Does this include art OC posted there being used to train art bots? If I were posting OC art I’d just delete that shit right away, not that it’ll help I suppose

[–] [email protected] 22 points 8 months ago (1 children)
[–] [email protected] 6 points 8 months ago

And now those artists can’t sue like others have done. Really hope the products realize this and jump ship

[–] [email protected] 18 points 8 months ago (1 children)

I can see it now, that ai model is going to be really, really fucking angry. lol

[–] [email protected] 10 points 8 months ago

Honestly, I can see the appeal of a model going "fuck spez" unprompted once in a while.

[–] [email protected] 10 points 8 months ago (1 children)

Shower thought: what if a large number of people made lots of posts and comments on reddit using only AI generated content?

[–] [email protected] 13 points 8 months ago* (last edited 8 months ago) (1 children)

Considering the spam problem, in a way, it sort of is already happening.

It's possible that par tof the API changes might have been to curb off that kind of behaviour before people decided to go and do just that too, or stop them using bots to wipe their profiles out.

[–] [email protected] 4 points 8 months ago* (last edited 8 months ago)

Honestly, you just need to convince people to go through their comments and break any chains with nonsense.
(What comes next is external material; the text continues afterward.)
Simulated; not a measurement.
{"material": "In(101) on Ti-ended Ti₂SnC(0001) (211 MAX structure)", "family": "metal films on conducting carbides and nitrides", "design": {"metal": "In(101)", "substrate": "Ti2SnC(0001):Ti"}, "interface": "In(101) on Ti-ended Ti₂SnC(0001) (211 MAX structure)", "metal_structure": "body-centred tetragonal", "model": "A clean film on a clean face, at 0 K. It is strained to a common cell with at least six of its atoms to a layer, and never to a smaller one or a multiple of that, even where the two lattices match, so it usually meets the face at many different sites. The work of adhesion is the work to part them, or twice the metal's surface energy if that is less. The contact angle follows from it by the Young–Dupré equation.", "method": "r²SCAN+rVV10 with PAW at 450 eV, in the DFT code. The learned potential PET-MAD searched for the face's reconstruction and the film's placing, and DFT relaxed the lowest that it found, with the ceramic's lower half held and the film's outer layers rigid. There is no dipole correction. Each material's crystal and surface energy, and an insulator's band edges, were calculated once beforehand, and aren't among this design's timed runs.", "check_against_measurements": {"summary": "The work of adhesion was compared with published wetting, mostly read at second hand (Samsonov 1980, Xiao 1996, Nicholas 1998, Frage 2002, and others). Nearly all is of liquid drops, whose works were divided by 0.78, the median ratio of the liquids' measured tensions to the calculated surface energies. Only six pairs on these crystals were scored, too few for a verdict. Changes between Ag, Cu, Co and Ni on TiN were 0.89 J/m² off, against 1.68 for predicting none. The one change of substrate was 2.7 J/m² off, against a single doubtful angle for Co on ZrN, so the least change is supported only for a change of metal. On TiN and TiC, Ag, Cu, Co and Sn came out 0.5 to 1.2 J/m² too high. Pairs that reacted in the laboratory or were disputed were left out, though some are allowed here, such as Co on TiC. The angle was not scored, and the height is unchecked. Those six are all on the rock salt structure. Two that were found later, Cu on Mo₂C and Ag on Ti₂SnC, were missed by 0.1 and 0.2 J/m². The second was calculated to wet fully, so its value is just twice silver's surface energy. The other structures are unchecked, as are films of Sb, Bi and compounds.", "properties": {"work of adhesion": {"bar": "missed, with an error in a change of 1.30 J/m² where at most 0.45 was allowed, on 4 independent changes where 8 were needed", "least_change_taken_as_resolved": "1.5 J/m²"}}}, "warnings": ["This face's ending names its highest atoms, or an ionic crystal's highest cation, which needn't make up its whole outer plane."], "caution": "Some of these results are doubtful; see the notes after them.", "work_of_adhesion_J_per_m2": 1.03, "work_to_part_J_per_m2": 3.13, "work_to_part_before_sides_relax_J_per_m2": 3.22, "work_to_part_by_PET_MAD_J_per_m2": 2.88, "given_back_as_sides_relax_J_per_m2": {"film": 0.08, "ceramic": 0.01}, "contact_angle_degrees": 0, "metal_surface_energy_J_per_m2": 0.52, "ceramic_surface_energy_mean_of_both_faces_J_per_m2": 2.21, "first_layer_above_highest_ceramic_atom_angstrom": 2.36, "first_layer_to_nearest_ceramic_atom": {"In–Ti": {"least_angstrom": 2.94, "mean_angstrom": 2.96, "film_atoms": 8, "film_atoms_near_the_least": 8, "near_means_within_angstrom": 0.35}, "In–C": {"least_angstrom": 3.87, "mean_angstrom": 3.88, "film_atoms": 8, "film_atoms_near_the_least": 8, "near_means_within_angstrom": 0.35}, "In–Sn": {"least_angstrom": 7.1, "mean_angstrom": 7.12, "film_atoms": 8, "film_atoms_near_the_least": 8, "near_means_within_angstrom": 0.35}}, "in_the_top_angstrom_of_a_cell_of_the_bare_face": "1 Ti", "area_angstrom2": 77.6, "film_principal_strains": [0.0553, -0.0318], "angle_as_laid_between_film_shortest_in_plane_bond_and_face_shortest_repeat_degrees": 19.1, "k_mesh": [3, 3, 1], "crystals": ["Ti₂SnC is indexed in P63/mmc, with a = 3.156 Å, c = 13.692 Å, as DFT relaxed it. It started from the Materials Project's entry mp-3871, which PET-MAD relaxed first."], "structure_relaxed_by_PET_MAD": {"cell_angstrom": [[6.312, 5.467, 0.0], [-4.734, 8.2, 0.0], [0.0, 0.0, 33.03]], "elements": ["Ti", "Ti", "Ti", "Ti", "Ti", "Ti", "Ti", "Ti", "Ti", "C", "C", "C", "C", "C", "C", "C", "C", "C", "Ti", "Ti", "Ti", "Ti", "Ti", "Ti", "Ti", "Ti", "Ti", "Sn", "Sn", "Sn", "Sn", "Sn", "Sn", "Sn", "Sn", "Sn", "Ti", "Ti", "Ti", "Ti", "Ti", "Ti", "Ti", "Ti", "Ti", "C", "C", "C", "C", "C", "C", "C", "C", "C", "Ti", "Ti", "Ti", "Ti", "Ti", "Ti", "Ti", "Ti", "Ti", "Sn", "Sn", "Sn", "Sn", "Sn", "Sn", "Sn", "Sn", "Sn", "In", "In", "In", "In", "In", "In", "In", "In", "In", "In", "In", "In", "In", "In", "In", "In", "In", "In", "In", "In", "In", "In", "In", "In", "In", "In", "In", "In", "In", "In", "In", "In"], "positions_angstrom": [[3.163, 9.116, 17.122], [-1.571, 6.381, 17.126], [0.004, 9.132, 17.126], [4.739, 6.399, 17.096], [0.004, 3.648, 17.119], [1.589, 6.386, 17.132], [1.593, 11.836, 17.102], [-3.157, 9.108, 17.134], [3.141, 3.648, 17.092], [-3.153, 5.471, 16.014], [-1.573, 8.204, 16.018], [0.004, 10.938, 16.001], [-1.572, 2.736, 16.008], [0.005, 5.473, 16.017], [1.583, 8.206, 16.016], [-4.727, 8.203, 16.008], [1.585, 2.738, 16.01], [3.16, 5.476, 16.002], [-1.574, 4.562, 14.9], [0.004, 7.295, 14.903], [1.583, 10.022, 14.893], [0.013, 1.828, 14.892], [1.577, 4.568, 14.892], [3.156, 7.298, 14.892], [-3.148, 7.297, 14.896], [-1.574, 10.021, 14.893], [4.74, 4.562, 14.9], [3.161, 9.109, 12.552], [-1.574, 6.375, 12.554], [0.004, 9.106, 12.553], [4.738, 6.374, 12.553], [0.003, 3.642, 12.552], [1.58, 6.376, 12.553], [1.582, 11.841, 12.554], [-3.152, 9.107, 12.552], [3.16, 3.641, 12.554], [-1.578, 4.556, 10.214], [0.0, 7.289, 10.214], [1.578, 10.022, 10.214], [0.0, 1.822, 10.214], [1.578, 4.556, 10.214], [3.156, 7.289, 10.214], [-3.156, 7.289, 10.214], [-1.578, 10.022, 10.214], [4.734, 4.556, 10.214], [3.156, 10.933, 9.098], [-1.578, 8.2, 9.098], [-0.0, 10.933, 9.098], [4.734, 8.2, 9.098], [-0.0, 5.467, 9.098], [1.578, 8.2, 9.098], [6.312, 5.467, 9.098], [1.578, 2.733, 9.098], [3.156, 5.467, 9.098], [3.156, 9.111, 7.999], [-1.578, 6.378, 7.999], [0.0, 9.111, 7.999], [4.734, 6.378, 7.999], [0.0, 3.644, 7.999], [1.578, 6.378, 7.999], [1.578, 11.844, 7.999], [-3.156, 9.111, 7.999], [3.156, 3.644, 7.999], [-1.573, 4.552, 5.5], [0.005, 7.286, 5.5], [1.583, 10.019, 5.5], [0.005, 1.819, 5.5], [1.583, 4.552, 5.5], [3.161, 7.286, 5.5], [-3.151, 7.286, 5.5], [-1.573, 10.019, 5.5], [4.739, 4.552, 5.5], [4.774, 10.015, 19.486], [4.815, 15.619, 19.477], [1.536, 15.422, 19.488], [7.874, 15.544, 19.501], [3.24, 18.202, 19.466], [1.543, 20.97, 19.506], [3.08, 12.784, 19.486], [4.772, 20.9, 19.482], [2.088, 11.967, 22.162], [2.574, 15.444, 22.246], [-0.068, 17.976, 22.361], [5.481, 16.614, 22.197], [2.922, 18.882, 22.276], [5.05, 13.186, 22.216], [5.904, 19.95, 22.121], [3.348, 22.231, 22.126], [2.655, 10.448, 24.831], [3.049, 13.865, 24.831], [0.485, 16.256, 24.831], [6.008, 14.89, 24.831], [3.444, 17.282, 24.831], [0.879, 19.673, 24.831], [6.402, 18.306, 24.831], [3.838, 20.698, 24.831], [3.702, 12.117, 27.53], [4.097, 15.534, 27.53], [1.532, 17.925, 27.53], [7.056, 16.558, 27.53], [4.491, 18.95, 27.53], [1.927, 21.342, 27.53], [1.138, 14.508, 27.53], [4.886, 22.367, 27.53]]}, "structure_relaxed_by_DFT": {"cell_angstrom": [[6.312, 5.467, 0.0], [-4.734, 8.2, 0.0], [0.0, 0.0, 33.03]], "elements": ["Ti", "Ti", "Ti", "Ti", "Ti", "Ti", "Ti", "Ti", "Ti", "C", "C", "C", "C", "C", "C", "C", "C", "C", "Ti", "Ti", "Ti", "Ti", "Ti", "Ti", "Ti", "Ti", "Ti", "Sn", "Sn", "Sn", "Sn", "Sn", "Sn", "Sn", "Sn", "Sn", "Ti", "Ti", "Ti", "Ti", "Ti", "Ti", "Ti", "Ti", "Ti", "C", "C", "C", "C", "C", "C", "C", "C", "C", "Ti", "Ti", "Ti", "Ti", "Ti", "Ti", "Ti", "Ti", "Ti", "Sn", "Sn", "Sn", "Sn", "Sn", "Sn", "Sn", "Sn", "Sn", "In", "In", "In", "In", "In", "In", "In", "In", "In", "In", "In", "In", "In", "In", "In", "In", "In", "In", "In", "In", "In", "In", "In", "In", "In", "In", "In", "In", "In", "In", "In", "In"], "positions_angstrom": [[3.162, 9.117, 17.055], [-1.569, 6.379, 17.066], [0.008, 9.136, 17.065], [4.735, 6.396, 17.032], [0.002, 3.65, 17.058], [1.59, 6.382, 17.063], [1.597, 11.842, 17.037], [-3.158, 9.108, 17.07], [3.148, 3.65, 17.032], [-3.155, 5.476, 15.967], [-1.573, 8.206, 15.977], [0.003, 10.94, 15.962], [-1.576, 2.732, 15.963], [0.002, 5.472, 15.97], [1.579, 8.207, 15.973], [-4.728, 8.205, 15.965], [1.585, 2.739, 15.969], [3.153, 5.476, 15.958], [-1.578, 4.562, 14.845], [0.002, 7.297, 14.854], [1.578, 10.024, 14.84], [0.01, 1.828, 14.844], [1.572, 4.567, 14.841], [3.15, 7.296, 14.839], [-3.148, 7.298, 14.845], [-1.575, 10.019, 14.847], [4.737, 4.562, 14.85], [3.159, 9.115, 12.524], [-1.574, 6.38, 12.526], [0.002, 9.113, 12.524], [4.737, 6.382, 12.526], [0.003, 3.648, 12.524], [1.579, 6.381, 12.524], [1.582, 11.849, 12.526], [-3.152, 9.114, 12.525], [3.16, 3.648, 12.526], [-1.578, 4.556, 10.214], [0.0, 7.289, 10.214], [1.578, 10.022, 10.214], [0.0, 1.822, 10.214], [1.578, 4.556, 10.214], [3.156, 7.289, 10.214], [-3.156, 7.289, 10.214], [-1.578, 10.022, 10.214], [4.734, 4.556, 10.214], [3.156, 10.933, 9.098], [-1.578, 8.2, 9.098], [-0.0, 10.933, 9.098], [4.734, 8.2, 9.098], [-0.0, 5.467, 9.098], [1.578, 8.2, 9.098], [6.312, 5.467, 9.098], [1.578, 2.733, 9.098], [3.156, 5.467, 9.098], [3.156, 9.111, 7.999], [-1.578, 6.378, 7.999], [0.0, 9.111, 7.999], [4.734, 6.378, 7.999], [0.0, 3.644, 7.999], [1.578, 6.378, 7.999], [1.578, 11.844, 7.999], [-3.156, 9.111, 7.999], [3.156, 3.644, 7.999], [-1.573, 4.552, 5.5], [0.005, 7.286, 5.5], [1.583, 10.019, 5.5], [0.005, 1.819, 5.5], [1.583, 4.552, 5.5], [3.161, 7.286, 5.5], [-3.151, 7.286, 5.5], [-1.573, 10.019, 5.5], [4.739, 4.552, 5.5], [4.789, 10.016, 19.42], [4.804, 15.625, 19.436], [1.525, 15.421, 19.426], [7.886, 15.56, 19.438], [3.241, 18.2, 19.408], [1.56, 20.984, 19.452], [3.102, 12.795, 19.427], [4.779, 20.895, 19.413], [2.018, 11.96, 22.086], [2.518, 15.475, 22.22], [-0.091, 18.028, 22.316], [5.4, 16.701, 22.157], [2.899, 18.977, 22.224], [4.982, 13.258, 22.169], [5.892, 20.011, 22.06], [3.323, 22.242, 22.065], [2.669, 10.408, 24.796], [3.063, 13.824, 24.796], [0.499, 16.216, 24.796], [6.022, 14.849, 24.796], [3.458, 17.241, 24.796], [0.893, 19.633, 24.796], [6.416, 18.266, 24.796], [3.852, 20.658, 24.796], [3.716, 12.076, 27.495], [4.111, 15.493, 27.495], [1.546, 17.885, 27.495], [7.07, 16.518, 27.495], [4.505, 18.91, 27.495], [1.941, 21.301, 27.495], [1.152, 14.468, 27.495], [4.9, 22.326, 27.495]]}, "work_of_adhesion_is_capped": "The calculated work to part is larger than the metal's own work of cohesion, so the work of adhesion is the latter. The work to part is the interface's, and a margin of under about 0.1 J/m² doesn't settle which would break first.", "notes_on_the_results": {"warnings": ["The first layer's atoms have moved sideways against one another by 1.2 Å in rms, so that layer has turned or rearranged under the rest of the film, and the results are for that structure. In PET-MAD this placing takes 2.88 J/m² to part, against a median of 2.87 for all 16.", "Relaxed from where they part, the two sides would give 3.18 J/m². The work to part is less, since a side lies lower when it's relaxed as it was first made."]}, "run_times": ["search of a film's placings with PET-MAD (104 atoms): 99 s on 16 vCPUs (AMD EPYC).", "r²SCAN+rVV10 relaxation of a slab, 5 runs (32 to 104 atoms): 21 to 134 s each on 16 vCPUs (AMD EPYC)."]}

I bet that they are training conversational abilities (I mean what other good is the data set, it's not like redditors are experts, or when there is that the experts get upvoted at all.)

[–] [email protected] 7 points 8 months ago* (last edited 8 months ago)

The annoying part is that the only use of "AI" I have so far, is "translating reddit post titles to understandable English". Once they train their "AI" on whatever is there, I probably won't be able to understand the "translation" anymore... Sucks. 😬

[–] [email protected] 6 points 8 months ago (1 children)

This is why its so important we don't legislate against AI and make it illegal to use scraped data. All the data is already owned by someone, putting up walls only screws us out of the open source scene.

[–] [email protected] 3 points 8 months ago* (last edited 8 months ago)

And legislate content ownership altogether. The idea that Reddit spent more than a decade growing its community just so that it could use our content as its own property is a huge issue. How do we safely and fairly communicate and express our ideas in society where the platforms that enable this automatically claim ownership of our ideas? Social media are middlemen with outsized influence.

[–] [email protected] 6 points 8 months ago

This is going to backfire when the content they are selling is used by AI to make bots to make the content that gets sold to make the AI to make bots to make the content.